The third, or anti-slavery party, represented by Chase and Hale in the Senate, was beginning to make itself felt, and must be crushed and stamped out at all hazards--the infant must be strangled in its cradle.
While abolition was scoffed at by hypocritical priests as opening a door to amalgamation, here, in the nation's capital, lived some of our most prominent statesmen in open concubinage with negresses, adding to their income by the sale of their own children, while one could neither go out nor stay in without meeting indisputable testimony of the truth of Thomas Jefferson's statement: "The best blood of Virginia runs in the veins of her slaves." But the case which interested me most was a family of eight mulattoes, bearing the image and superscription of the great New England statesman, who paid the rent and grocery bills of their mother as regularly as he did those of his wife.
Pigs were the scavengers, mud and garbage the rule, while men literally wallowed in the mire of licentiousness and strong drink.

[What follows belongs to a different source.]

0.4585], ["C", 0.3333, 0.0, 0.4585], ["C", 0.1667, 0.1667, 0.4585], ["C", 0.3333, 0.5, 0.4585], ["C", 0.5, 0.8333, 0.4585], ["C", 0.5, 0.3333, 0.4585], ["C", 0.6667, 0.6667, 0.4585], ["C", 0.8333, 0.0, 0.4585], ["C", 0.6667, 0.1667, 0.4585], ["C", 0.8333, 0.5, 0.4585], ["C", 0.0, 0.8333, 0.4585], ["C", 0.0, 0.3333, 0.4585], ["Si", 0.1667, 0.6667, 0.4187], ["Si", 0.3333, 0.0, 0.4187], ["Si", 0.1667, 0.1667, 0.4187], ["Si", 0.3333, 0.5, 0.4187], ["Si", 0.5, 0.8333, 0.4187], ["Si", 0.5, 0.3333, 0.4187], ["Si", 0.6667, 0.6667, 0.4187], ["Si", 0.8333, 0.0, 0.4187], ["Si", 0.6667, 0.1667, 0.4187], ["Si", 0.8333, 0.5, 0.4187], ["Si", 0.0, 0.8333, 0.4187], ["Si", 0.0, 0.3333, 0.4187], ["C", 1.0, 0.5, 0.4055], ["C", 0.1667, 0.8333, 0.4055], ["C", 0.0, 0.0, 0.4055], ["C", 0.1667, 0.3333, 0.4055], ["C", 0.3333, 0.6667, 0.4055], ["C", 0.3333, 0.1667, 0.4055], ["C", 0.5, 0.5, 0.4055], ["C", 0.6667, 0.8333, 0.4055], ["C", 0.5, 1.0, 0.4055], ["C", 0.6667, 0.3333, 0.4055], ["C", 0.8333, 0.6667, 0.4055], ["C", 0.8333, 0.1667, 0.4055], ["Si", 1.0, 0.5, 0.3656], ["Si", 0.1667, 0.8333, 0.3656], ["Si", 0.0, 0.0, 0.3656], ["Si", 0.1667, 0.3333, 0.3656], ["Si", 0.3333, 0.6667, 0.3656], ["Si", 0.3333, 0.1667, 0.3656], ["Si", 0.5, 0.5, 0.3656], ["Si", 0.6667, 0.8333, 0.3656], ["Si", 0.5, 1.0, 0.3656], ["Si", 0.6667, 0.3333, 0.3656], ["Si", 0.8333, 0.6667, 0.3656], ["Si", 0.8333, 0.1667, 0.3656], ["C", 0.1667, 0.6667, 0.3523], ["C", 0.3333, 0.0, 0.3523], ["C", 0.1667, 0.1667, 0.3523], ["C", 0.3333, 0.5, 0.3523], ["C", 0.5, 0.8333, 0.3523], ["C", 0.5, 0.3333, 0.3523], ["C", 0.6667, 0.6667, 0.3523], ["C", 0.8333, 0.0, 0.3523], ["C", 0.6667, 0.1667, 0.3523], ["C", 0.8333, 0.5, 0.3523], ["C", 0.0, 0.8333, 0.3523], ["C", 0.0, 0.3333, 0.3523], ["H", 0.1667, 0.6667, 0.3297], ["H", 0.3333, 0.0, 0.3297], ["H", 0.1667, 0.1667, 0.3297], ["H", 0.3333, 0.5, 0.3297], ["H", 0.5, 0.8333, 0.3297], ["H", 0.5, 0.3333, 0.3297], ["H", 0.6667, 0.6667, 0.3297], ["H", 0.8333, 0.0, 0.3297], ["H", 0.6667, 0.1667, 0.3297], ["H", 0.8333, 0.5, 0.3297], ["H", 0.0, 0.8333, 0.3297], ["H", 0.0, 0.3333, 0.3297], ["Si", 0.0008, 0.4998, 0.999], ["Si", 0.1651, 0.8291, 0.9977], ["Si", 0.9998, 0.0037, 0.9986], ["Si", 0.1666, 0.3305, 0.0009], ["Si", 0.3376, 0.6681, 0.0002], ["Si", 0.3315, 0.1697, 0.9983], ["Si", 0.4986, 0.5002, 0.0001], ["Si", 0.665, 0.8311, 0.9998], ["Si", 0.4985, 0.9943, 0.9992], ["Si", 0.6667, 0.3342, 0.9989], ["Si", 0.8312, 0.6665, 0.0001], ["Si", 0.8317, 0.1643, 0.0082], ["C", 0.1673, 0.6653, 0.0127], ["C", 0.3322, 0.9997, 0.0111], ["C", 0.1662, 0.1654, 0.0137], ["C", 0.3327, 0.4993, 0.0134], ["C", 0.5012, 0.833, 0.0141], ["C", 0.5008, 0.3333, 0.0127], ["C", 0.6655, 0.666, 0.0135], ["C", 0.8315, 0.9977, 0.0139], ["C", 0.6645, 0.1665, 0.0126], ["C", 0.8339, 0.4992, 0.0125], ["C", 0.0002, 0.8341, 0.0118], ["C", 0.9992, 0.3328, 0.0134], ["Si", 0.1667, 0.6669, 0.0525], ["Si", 0.3322, 0.9994, 0.0519], ["Si", 0.1672, 0.1659, 0.0529], ["Si", 0.3338, 0.4999, 0.053], ["Si", 0.4996, 0.8327, 0.0531], ["Si", 0.5001, 0.3336, 0.0526], ["Si", 0.6658, 0.6662, 0.053], ["Si", 0.833, 0.9988, 0.0539], ["Si", 0.6653, 0.1667, 0.0536], ["Si", 0.8334, 0.5003, 0.0526], ["Si", 0.0008, 0.8338, 0.0521], ["Si", 0.0005, 0.3339, 0.0539], ["C", 0.1667, 0.5, 0.0663], ["C", 0.3333, 0.8333, 0.0663], ["C", 0.1667, 1.0, 0.0663], ["C", 0.3333, 0.3333, 0.0663], ["C", 0.5, 0.6667, 0.0663], ["C", 0.5, 0.1667, 0.0663], ["C", 0.6667, 0.5, 0.0663], ["C", 0.8333, 0.8333, 0.0663], ["C", 0.6667, 1.0, 0.0663], ["C", 0.8333, 0.3333, 0.0663], ["C", 0.0, 0.6667, 0.0663], ["C", 0.0, 0.1667, 0.0663], ["Si", 0.1667, 0.5, 0.1062], ["Si", 0.3333, 0.8333, 0.1062], ["Si", 0.1667, 1.0, 0.1062], ["Si", 0.3333, 0.3333, 0.1062], ["Si", 0.5, 0.6667, 0.1062], ["Si", 0.5, 0.1667, 0.1062], ["Si", 0.6667, 0.5, 0.1062], ["Si", 0.8333, 0.8333, 0.1062], ["Si", 0.6667, 1.0, 0.1062], ["Si", 0.8333, 0.3333, 0.1062], ["Si", 0.0, 0.6667, 0.1062], ["Si", 0.0, 0.1667, 0.1062], ["C", 0.1667, 0.6667, 0.1195], ["C", 0.3333, 0.0, 0.1195], ["C", 0.1667, 0.1667, 0.1195], ["C", 0.3333, 0.5, 0.1195], ["C", 0.5, 0.8333, 0.1195], ["C", 0.5, 0.3333, 0.1195], ["C", 0.6667, 0.6667, 0.1195], ["C", 0.8333, 0.0, 0.1195], ["C", 0.6667, 0.1667, 0.1195], ["C", 0.8333, 0.5, 0.1195], ["C", 0.0, 0.8333, 0.1195], ["C", 0.0, 0.3333, 0.1195], ["Si", 0.1667, 0.6667, 0.1593], ["Si", 0.3333, 0.0, 0.1593], ["Si", 0.1667, 0.1667, 0.1593], ["Si", 0.3333, 0.5, 0.1593], ["Si", 0.5, 0.8333, 0.1593], ["Si", 0.5, 0.3333, 0.1593], ["Si", 0.6667, 0.6667, 0.1593], ["Si", 0.8333, 0.0, 0.1593], ["Si", 0.6667, 0.1667, 0.1593], ["Si", 0.8333, 0.5, 0.1593], ["Si", 0.0, 0.8333, 0.1593], ["Si", 0.0, 0.3333, 0.1593], ["C", 1.0, 0.5, 0.1725], ["C", 0.1667, 0.8333, 0.1725], ["C", 0.0, 0.0, 0.1725], ["C", 0.1667, 0.3333, 0.1725], ["C", 0.3333, 0.6667, 0.1725], ["C", 0.3333, 0.1667, 0.1725], ["C", 0.5, 0.5, 0.1725], ["C", 0.6667, 0.8333, 0.1725], ["C", 0.5, 1.0, 0.1725], ["C", 0.6667, 0.3333, 0.1725], ["C", 0.8333, 0.6667, 0.1725], ["C", 0.8333, 0.1667, 0.1725], ["Si", 1.0, 0.5, 0.2124], ["Si", 0.1667, 0.8333, 0.2124], ["Si", 0.0, 0.0, 0.2124], ["Si", 0.1667, 0.3333, 0.2124], ["Si", 0.3333, 0.6667, 0.2124], ["Si", 0.3333, 0.1667, 0.2124], ["Si", 0.5, 0.5, 0.2124], ["Si", 0.6667, 0.8333, 0.2124], ["Si", 0.5, 1.0, 0.2124], ["Si", 0.6667, 0.3333, 0.2124], ["Si", 0.8333, 0.6667, 0.2124], ["Si", 0.8333, 0.1667, 0.2124], ["C", 0.1667, 0.6667, 0.2257], ["C", 0.3333, 0.0, 0.2257], ["C", 0.1667, 0.1667, 0.2257], ["C", 0.3333, 0.5, 0.2257], ["C", 0.5, 0.8333, 0.2257], ["C", 0.5, 0.3333, 0.2257], ["C", 0.6667, 0.6667, 0.2257], ["C", 0.8333, 0.0, 0.2257], ["C", 0.6667, 0.1667, 0.2257], ["C", 0.8333, 0.5, 0.2257], ["C", 0.0, 0.8333, 0.2257], ["C", 0.0, 0.3333, 0.2257], ["H", 0.1667, 0.6667, 0.2483], ["H", 0.3333, 0.0, 0.2483], ["H", 0.1667, 0.1667, 0.2483], ["H", 0.3333, 0.5, 0.2483], ["H", 0.5, 0.8333, 0.2483], ["H", 0.5, 0.3333, 0.2483], ["H", 0.6667, 0.6667, 0.2483], ["H", 0.8333, 0.0, 0.2483], ["H", 0.6667, 0.1667, 0.2483], ["H", 0.8333, 0.5, 0.2483], ["H", 0.0, 0.8333, 0.2483], ["H", 0.0, 0.3333, 0.2483], ["O", 0.8596, 0.8528, 0.8619], ["O", 0.1668, 0.1753, 0.9134], ["O", 0.1217, 0.7854, 0.6124], ["Hf", 0.9959, 0.4102, 0.7126], ["O", 0.4354, 0.6868, 0.698], ["O", 0.0762, 0.2383, 0.8155], ["O", 0.2358, 0.3311, 0.751], ["Ba", 0.1788, 0.5764, 0.7874], ["O", 0.1579, 0.3388, 0.6144], ["Hf", 0.2687, 0.9704, 0.803], ["O", 0.7762, 0.5903, 0.9085], ["O", 0.2312, 0.484, 0.9204], ["Hf", 0.6065, 0.8143, 0.7256], ["Ba", 0.5487, 0.8445, 0.6469], ["O", 0.7132, 0.6047, 0.7854], ["O", 0.8624, 0.1984, 0.7022], ["O", 0.5533, 0.7338, 0.9016], ["O", 0.3535, 0.6802, 0.9659], ["O", 0.9846, 0.0136, 0.9654], ["O", 0.8144, 0.6546, 0.9658], ["O", 0.4795, 0.2103, 0.6665], ["O", 0.8718, 0.3556, 0.7479], ["O", 0.8259, 0.1547, 0.6141], ["O", 0.2342, 0.0375, 0.7049], ["Ba", 0.6128, 0.5826, 0.8725], ["Hf", 0.4262, 0.217, 0.704], ["O", 0.6684, 0.8329, 0.9658], ["O", 0.4964, 0.4982, 0.9651], ["O", 0.9623, 0.4838, 0.6122], ["O", 0.331, 0.1895, 0.9642], ["O", 0.1565, 0.3844, 0.6898], ["Hf", 0.7037, 0.15, 0.734], ["Ba", 0.7256, 0.2644, 0.6494], ["O", 0.5727, 0.9753, 0.7087], ["O", 0.4296, 0.3987, 0.6994], ["O", 0.6709, 0.3749, 0.612], ["Hf", 0.1794, 0.643, 0.9394], ["Ba", 0.9557, 0.6361, 0.8608], ["Hf", 0.9286, 0.2967, 0.8365], ["Ba", 0.9783, 0.8505, 0.9291], ["O", 0.429, 0.9335, 0.8171], ["Hf", 0.5432, 0.633, 0.7846], ["O", 0.3786, 0.476, 0.8033], ["O", 0.6669, 0.0326, 0.9168], ["Ba", 0.1451, 0.5638, 0.646], ["O", 0.0923, 0.5037, 0.8375], ["O", 0.1602, 0.3281, 0.9672], ["O", 0.3484, 0.6739, 0.614], ["Ba", 0.3817, 0.3861, 0.6444], ["O", 0.3528, 0.8172, 0.9183], ["O", 0.512, 0.9911, 0.9655], ["O", 0.1586, 0.8077, 0.9631], ["O", 0.1339, 0.896, 0.8336], ["Ba", 0.2972, 0.8433, 0.7286], ["O", 0.1811, 0.5588, 0.7325], ["Hf", 0.3241, 0.4904, 0.7187], ["O", 0.1841, 0.809, 0.7756], ["Hf", 0.2339, 0.2584, 0.7909], ["Ba", 0.9868, 0.136, 0.647], ["O", 0.7785, 0.817, 0.7102], ["O", 0.743, 0.994, 0.754], ["O", 0.0103, 0.4928, 0.9646], ["O", 0.9346, 0.516, 0.6882], ["O", 0.0802, 0.6347, 0.9041], ["Ba", 0.0177, 0.063, 0.7295], ["Ba", 0.4391, 0.0967, 0.9269], ["Hf", 0.2979, 0.344, 0.9362], ["O", 0.4966, 0.0049, 0.6156], ["Ba", 0.7515, 0.5613, 0.7282], ["Ba", 0.1095, 0.1028, 0.863], ["Hf", 0.5931, 0.9601, 0.7923], ["Ba", 0.8982, 0.8738, 0.8072], ["O", 0.4854, 0.3819, 0.915], ["O", 0.5315, 0.5975, 0.7416], ["O", 0.6229, 0.7984, 0.8125], ["Hf", 0.6595, 0.493, 0.9417], ["O", 0.9292, 0.2048, 0.8716], ["O", 0.5437, 0.5401, 0.6108], ["O", 0.667, 0.3344, 0.9636], ["O", 0.796, 0.3797, 0.8405], ["O", 0.3667, 0.1968, 0.8095], ["Ba", 0.8237, 0.6661, 0.6268], ["Ba", 0.6861, 0.9594, 0.866], ["O", 0.3295, 0.1821, 0.6123], ["O", 0.4757, 0.7745, 0.7651], ["Ba", 0.6444, 0.322, 0.7982], ["O", 0.5483, 0.0838, 0.7662], ["Hf", 0.5418, 0.8448, 0.9353], ["O", 0.7591, 0.1221, 0.814], ["O", 0.0087, 0.9779, 0.6131], ["Ba", 0.9358, 0.2324, 0.9293], ["O", 0.704, 0.8296, 0.6126], ["Ba", 0.2898, 0.6354, 0.8754], ["O", 0.6092, 0.2731, 0.7234], ["O", 0.1328, 0.0479, 0.7783], ["Ba", 0.2711, 0.9862, 0.6433]]}, "definitions": "The barrier for holes is the channel's valence edge less the insulator's, and that for electrons is the insulator's conduction edge less the channel's. By our own rule, the glass's valence edge passes over one filled level for every 20 anions, which in oxides usually puts it 0.2 to 0.7 eV under the highest, and with nitrogen can put it further. Its conduction edge passes over up to as many empty levels that are spread over fewer than ten atoms.", "run_times": ["r²SCAN and HSE06 on the channel's crystal (8 atoms): 8 s on 16 vCPUs (Intel Xeon).", "melt, quench and vibrations of the glass with PET-MAD, 6 runs (96 atoms): 1,616 to 1,726 s each on 4 vCPUs (AMD EPYC).", "r²SCAN relaxation of the glass in the DFT code, 6 runs (96 atoms): 256 to 1,363 s each on 16 vCPUs (AMD EPYC, Intel Xeon).", "levels of the glass in the DFT code, once with HSE06 and twice with dielectric-dependent PBE0, 6 runs (96 atoms): 517 to 951 s each on 16 vCPUs (AMD EPYC).", "melt and quench of the insulator on the channel with PET-MAD, 10 runs (264 atoms): 1,079 to 1,382 s each on 16 vCPUs (AMD EPYC).", "r²SCAN relaxation of the stack in the DFT code, 10 runs (360 atoms): 238 to 875 s each on 16 vCPUs (Intel Xeon)."]}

In Congress they sat and loafed with the soles of their boots turned up for the inspection of the ladies in the galleries.

Their language and gestures as they expectorated hither and thither were often as coarse as their positions, while they ranted about the "laws and Constitution," and cracked their slave-whips over the heads of the dough-faces sent from the Northern States.
Washington was a great slave mart, and her slave-pen was one of the most infamous in the whole land.

One woman, who had escaped from it, was pursued in her flight across the long bridge, and was gaining on the four men who followed her, when they shouted to some on the Virginia shore, who ran and intercepted her.

Seeing her way blocked, and all hope of escape gone, with one wild cry she clasped her hands above her head, sprang into the Potomac, and was swept into that land beyond the River Death, where alone was hope for the American slave.